Skill Matrix of Directors

For the corporation to be able to respond flexibly to a changing climate and business conditions, and to improve corporate value over the medium and long term, we consider it necessary for directors to have specialized skills in a range of areas related to management.

Note: The table above does not indicate all of the expertise possessed by each director.
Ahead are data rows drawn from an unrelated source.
First-principles data

At the DFT (r2SCAN) level, Heusler Ni2TiGa shows an E_f of -0.56 eV/atom. Experimentally, it has a formation enthalpy of -170 kJ/mol (298 K, direct reaction calorimetry).
According to DFT (r2SCAN), BaCaV4N8 in P-31m has a shear modulus of 52 GPa and a Young's modulus E of 133 GPa.
At the a Pourbaix diagram (r2SCAN, with tabulated energies of ions and oxides) level, Ag4CdSi2S7 in Cc (pH: 7) shows a thermodynamic driving force for aqueous decomposition at pH 7 and a potential of 0.15 V of 0.40 eV/atom, an atomic fraction lost to dissolution or gas evolution at pH 7 and 0.15 V (excluding O and H) of 57 % and a PBR based on oxygen-containing solid products (pH 7, 0.15 V) of 0.0.
According to G0W0 with spin-orbit coupling, Ba3Ga3N5 in C2/c has a calculated band gap Eg of 2.63 eV.
At the DFT (r2SCAN) level, τ-Sc2Ni21B6 shows an average volume per atom of 9.9 Å³ per atom. Experimentally, it has a volume of 10.25 Å³/atom (293 K, diffraction).
At the DFT (r2SCAN) level, the (101) surface of Nb48FeSi15 in P1 shows an E_surf of 2.56 J/m².
At the r2SCAN+rVV10, against HSE06's band edges level, selenium-site arsenic in guanajuatite (dibismuth triselenide) shows a depth of the deepest CTL from the closest band edge of 0.73 eV, a donor ionization energy of 0.73 eV, an acceptor charge transition level referenced to the VBM of 0.80 eV, a classical capture barrier height in the configuration coordinate diagram of 0.14 eV and an acceptor-related emission peak energy of 0.50 eV.
According to derived from HSE06, and from the study of self-trapping (r2SCAN+rVV10, with the carrier's self-interaction removed), with any spin-orbit correction, K2MgTe2 in Ibam has a calculated energy gap, corrected for any spin-orbit coupling, minus the depth of the self-trapped hole (STH) state measured from the VBM of 2.52 eV.
According to DFT (r2SCAN), Hf2Mn in Fd-3m has an average volume per atom of 19.1 Å³ per atom.
According to r2SCAN+rVV10, Y4MgS2 in Cmcm has a shear modulus of 35 GPa and a Young's modulus E of 90 GPa.
At the DFT (r2SCAN) level, the (0001) surface plane of Sr2InGe3 in P3m1 shows an E_surf of 0.71 J/m².
According to r2SCAN+rVV10, TlTeS in P1 has a compression modulus of 19 GPa.
According to BEEF-vdW, on RPBE's structures, the (0001) surface plane of NaNi2S2 in P-3m1 (slab: large) has an E_ads(Cl) from BEEF-vdW of -2.09 eV.
At the DFT (r2SCAN) level, the (01-15) surface plane of Hf4NbN5 in R-3m shows an E_surf of 1.94 J/m².
At the DFT (r2SCAN) level, Sr2YO3 in Immm shows a crystallographic density Dx of 5.49 g cm⁻³, a ΔE vs. competing phases of 146 meV/atom, a cohesive energy Ec of 5.67 eV/atom and a D(EF) of 0.23 per eV per atom.
At the DFT (r2SCAN) level, V24Mo24C24Se in P31m (non-spin-polarized) shows a crystallographic density Dx of 7.57 g cm⁻³, a cohesive energy Ec of 6.24 eV/atom and a D(EF) of 0.509 per eV per atom.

Policy on Deciding Directors’ and Corporate Auditors’ Remuneration

Our executive compensation for directors (excluding outside directors) comprises a monthly retainer, bonuses, and grants of restricted shares; for outside directors and corporate auditors, remuneration is limited to a monthly retainer.
The total monthly remuneration for directors is within the scope determined by the General Meeting of Shareholders, and the total amount of the bonus payment is determined at the General Meeting of Shareholders after deliberation by the Nomination and Remuneration Advisory Committee subject to the approval of the Board of Directors. The amounts of the monthly retainer and bonus for each individual director are commensurate with those of other companies and are aligned with our business performance (in the case of internal directors only), the economic environment, and objective market research data on remuneration provided by outside specialized agencies. The duties, responsibilities, and achievements of individual directors are also taken into account. The decision is made after comprehensive consideration of the above and is commensurate with what is offered by other companies. The specifics are deliberated on and decided by the Nomination and Remuneration Advisory Committee, which is chaired by an outside director and the majority of whose members are outside directors. Unless an equal number of Committee members differ in opinion, the decisions of the Committee are deemed to have been adopted by the Board of Directors. Grants of restricted shares are determined by the Board of Directors after consideration of individual duties and responsibilities as well as the share price after deliberation by the Nomination and Remuneration Advisory Committee and are within the scope of the total amount determined by the General Meeting of Shareholders.
The ratio of the monthly retainer, which is a fixed amount of remuneration, to the bonus and grants of restricted shares, which are variable amounts of remuneration, is generally 6:4 (fixed:variable) on a periodic payment basis.
Remuneration for corporate auditors is determined after consultation with the auditors within the scope of the total amount determined by the General Meeting of Shareholders after reference to what is offered by other companies as determined by surveys conducted by external specialized agencies.

Internal Control

Our internal control system is based on Japan’s Companies Act and utilizes basic policies decided upon by the Board of Directors in order to build a system that ensures proper business operations. In addition, we have in place an internal control reporting system, which is based on the Financial Instruments and Exchange Act and which facilitates the development and operation of a system for ensuring proper financial reporting. The condition of financial reporting-related internal controls is assessed by the internal control division (Auditing Division), which is under the direct control of the president.
In the Internal Control Report released in March 2023, our financial reporting-related internal controls for fiscal 2022 were assessed as “effective.” A report by an outside auditing company also assessed the controls as being appropriate in all key aspects.